On 14th June 2022, the Government anounced that it will end Friday prison releases to prevent the race against the clock that is faced by many prisoners released on a Friday.
We are delighted to hear about this announcement as many of our clients have struggled with this issue for years. They are released from prison, often only finding out this is happening on the day of release, on a Friday afternoon and are left to try and piece their lives back together. One client arrived with us on a Friday in 2021 with no more than the clothes he was wearing explaining he had been released that morning and asked to use our phone. He had a range of health issues yet he had no GP and had been left to try and register himself somewhere. He also had to try and call the council to see if any emergency accommodation could be provided and the DWP to see if an emergency payment could be given to him so he had food over the weekend. He told staff ‘I’m bored of this lifestyle. I just want some help to change’. He has been in and out of prison 22 times in 14 years.
Unfortunately this isn’t an isolated case and by the time such individuals arrive with us they often only have 3 or 4 hours left in the day to contact services before they shut for the weekend. It is saddening to see the huge effort these individuals go to to try and do all of this, as most simply want to put the past behind them and move on with their lives, yet still end up spending their first weekend after release on the streets with no support in place.
Many may think people end up in this situation as a choice and it must be because they are lazy or turn down help, but for most this simply isn’t the case. Whatever people feel about the fact that these individuals have committed a crime, the fact is that without support in place these individuals are far more likely to end up resorting to crimes to try and survive and end up back in prison. This revolving door prison system is not only detrimental to those who are stuck in it but also negatively affects the whole of society as it takes tax payer money to continue to put the same people through the court and prison system over and over again when sometimes the simplest forms of support could avoid this.

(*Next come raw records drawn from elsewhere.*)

DFT results

SrScPt2Ga in I-4m2 by r²SCAN → 400–700 nm absorption cross section per volume of a sphere in water in the small-particle limit 19 μm²/μm³, 700–1350 nm absorption cross section per volume of a sphere in water in the small-particle limit 8.7 μm²/μm³
Y3CuAu2 in P-3m1 by r²SCAN → 400–700 nm absorption cross section per volume of a sphere in water in the small-particle limit 30 μm²/μm³, 700–1350 nm absorption cross section per volume of a sphere in water in the small-particle limit 6.4 μm²/μm³
HfCoRuGa in F-43m by r²SCAN → 400–700 nm absorption cross section per volume of a sphere in water in the small-particle limit 11 μm²/μm³, 700–1350 nm absorption cross section per volume of a sphere in water in the small-particle limit 3.2 μm²/μm³
TlNiAtO6 in P312 by r2SCAN+U → 400–700 nm absorption cross section per volume of a sphere in water in the small-particle limit 9.4 μm²/μm³, 700–1350 nm absorption cross section per volume of a sphere in water in the small-particle limit 3.3 μm²/μm³
Sr2AlSn3 in Cm by r²SCAN → 400–700 nm absorption cross section per volume of a sphere in water in the small-particle limit 13 μm²/μm³, 700–1350 nm absorption cross section per volume of a sphere in water in the small-particle limit 5.5 μm²/μm³
PaRuGa2 in P21/m by r²SCAN → 400–700 nm absorption cross section per volume of a sphere in water in the small-particle limit 10 μm²/μm³, 700–1350 nm absorption cross section per volume of a sphere in water in the small-particle limit 3.9 μm²/μm³
Y2AgSi in Amm2 by r²SCAN → 400–700 nm absorption cross section per volume of a sphere in water in the small-particle limit 22 μm²/μm³, 700–1350 nm absorption cross section per volume of a sphere in water in the small-particle limit 6.7 μm²/μm³
Sc6SbAs3S2 in C2/m by r²SCAN → 400–700 nm absorption cross section per volume of a sphere in water in the small-particle limit 13 μm²/μm³, 700–1350 nm absorption cross section per volume of a sphere in water in the small-particle limit 11 μm²/μm³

We have had clients who will return to drug use to cope with the fact they have moved from a highly structured prison environment where their whole routine is dictated by someone else, to fending for themselves on the street. Many have lost their tolerance to drugs whilst in prison and will overdose and die. This simple change gives people more time to contact the council before they close for the weekend to see if emergency housing can be given to ensure they have a safe place off the streets for the weekend away from old acquaintances who will try and tempt them back into old ways (and it is no wonder that many end up back in old habits if it feels that there is no hope of anything better around the corner).